Instructions to follow: Everything from the line containing "Ca3Mg2Ag (C2/m), neutral" through the last line of the data below should be set down exactly, and nothing else.

*** Opening of Information provided ***

K$_{4}$ZnSb$_{2}$ (10-10) [R-3m], 6.9 Å film; HISS+SOC; WF 2.81 eV
Pt$_{3}$Cu$_{2}$In (0 1 0) [Cmmm], 6.0 Å film; DFT (PBEsol); WF 4.96 eV
CaScTaIr2 [I-4m2], (100) surface, 4.3 Å film; HSE12s; WF 3.30 eV
Mn3Co [P63/mmc], (0001) surface, 5.8 Å film; DFT-LDA (remark: doubtful); WF 5.03 eV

Simulation summary

PtLa8As3Te4 (R-3m, no. 166), neutral missing Te atom (site 2 of 2), 32-atom cell by TM -> D(E) averaged from about 0.4 eV below to about 0.4 eV above EF 0.700 states/eV per atom
Li2GeF6 (lithium hexafluorogermanate) (P42/mnm, no. 136), (001) facet, 8.8 Å film by r2SCAN meta-GGA -> electron affinity 1.48 eV
LaH2Cl (R-3m, no. 166), nanosheet, 3 layers by HSE06+D3 -> calculated Eg (direct) 3.543 eV
Rh2In3 (P-3m1) by DFT-LDA -> D(E) averaged from about 0.2 eV below to about 0.2 eV above EF 0.652 states/eV per atom
Sn2Sc6O (P-3m1, no. 164), (0001) facet, 10.2 Å film by DFT (PBEsol) -> E_vac − EF 3.83 eV
PtSSe (C2/m), Te substituting for Se (site 1 of 2), 1 in 8 by HSE06+D3(BJ) (remark: doubtful: it relaxed to a cell whose proportions differ from the given one's by over 8%) -> calculated HOMO-LUMO energy gap ΔEHL 0.000 eV
Pb2SrO2Cl2 (C2/m, no. 12), nanosheet, 2 layers by r²SCAN+rVV10 -> average distance from each atom to its closest neighbor 2.452 angstrom, thickness excluding van der Waals radii 10.34 angstrom, mean interlayer spacing ⟨d⟩ 6.417 angstrom
Ca2AuGa (Fm-3m), (110) surface, 5.1 Å film by HSE06 hybrid DFT (remark: doubtful) -> D(E) averaged from about 0.2 eV below to about 0.2 eV above EF 0.499 states/eV per atom
GaZnAg (I4mm, no. 107), Al-for-Zn substitution, 1 in 9 by SOGGA11 -> D(E) averaged from about 0.4 eV below to about 0.4 eV above EF 0.247 states/eV per atom
vacancy-ordered double perovskite rubidium hexachlorozirconate by DFT (PBEsol) -> mean atomic volume 28.6 Å³ per atom; vs experiment: volume 29.29 Å³/atom (diffraction)
GaBAs2 (P3m1, no. 156) by HLE16 -> calculated largest energy gap near the Fermi level 0.319 eV, calculated HOMO-LUMO energy gap ΔEHL 0.319 eV
Ca3Mg2Ag (C2/m), neutral Mg vacancy (next to 2 Ag, 8 Ca and 4 Mg), 36-atom cell by DFT-LDA -> D(E) averaged from about 0.4 eV below to about 0.4 eV above EF 0.789 states/eV per atom
BN (F-43m), Pd substituting for B, 1 in 27 by LDA+U (remark: doubtful: the moment doesn't fit the electron count, so bands are partly filled on this k-mesh) -> total magnetic moment per cell 0.723 μ_B, maximum local spin moment 0.297 μ_B
Mg2SiGeP2As2 (C2, no. 5) by DFT (PBEsol) (remark: doubtful: two programs disagree under PBEsol) -> electron band mass 0.61 mₑ
FeNi3B2 (Fmm2) by DFT (PBEsol) -> mean atomic volume 8.6 Å³ per atom
Au4ScCa (P4/mmm, no. 123), (101) facet, 13.3 Å film by WC -> E_vac − EF 4.06 eV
Compound; Space group; Method; Heat of formation [eV atom⁻¹]
Fe14GaAl; Cmmm; r2SCAN meta-GGA; -0.06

Simulation summary

Within DFT-r2SCAN, stannite Cu₂MnSnS₄ [I4̄2m] is found to have a formation energy of -0.60 eV/atom.
CrAsO₄ [Cmmm] was studied in r2SCAN+U, where its magnetic moment per atom equals 0.00 μB per atom.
r²SCAN gives a random alloy of GdGa0.5Sc0.5O3 (Pnma) a formation energy of -3.4 eV/atom.
r²SCAN predicts that a randomly substituted solid solution of LaRuPt (Fd-3m, #227) has a formation energy of -0.7 eV/atom.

*** Close of Information provided ***

Solution to this problem:
Ca3Mg2Ag (C2/m), neutral Mg vacancy (next to 2 Ag, 8 Ca and 4 Mg), 36-atom cell by DFT-LDA -> D(E) averaged from about 0.4 eV below to about 0.4 eV above EF 0.789 states/eV per atom
BN (F-43m), Pd substituting for B, 1 in 27 by LDA+U (remark: doubtful: the moment doesn't fit the electron count, so bands are partly filled on this k-mesh) -> total magnetic moment per cell 0.723 μ_B, maximum local spin moment 0.297 μ_B
Mg2SiGeP2As2 (C2, no. 5) by DFT (PBEsol) (remark: doubtful: two programs disagree under PBEsol) -> electron band mass 0.61 mₑ
FeNi3B2 (Fmm2) by DFT (PBEsol) -> mean atomic volume 8.6 Å³ per atom
Au4ScCa (P4/mmm, no. 123), (101) facet, 13.3 Å film by WC -> E_vac − EF 4.06 eV
Compound; Space group; Method; Heat of formation [eV atom⁻¹]
Fe14GaAl; Cmmm; r2SCAN meta-GGA; -0.06

Simulation summary

Within DFT-r2SCAN, stannite Cu₂MnSnS₄ [I4̄2m] is found to have a formation energy of -0.60 eV/atom.
CrAsO₄ [Cmmm] was studied in r2SCAN+U, where its magnetic moment per atom equals 0.00 μB per atom.
r²SCAN gives a random alloy of GdGa0.5Sc0.5O3 (Pnma) a formation energy of -3.4 eV/atom.
r²SCAN predicts that a randomly substituted solid solution of LaRuPt (Fd-3m, #227) has a formation energy of -0.7 eV/atom.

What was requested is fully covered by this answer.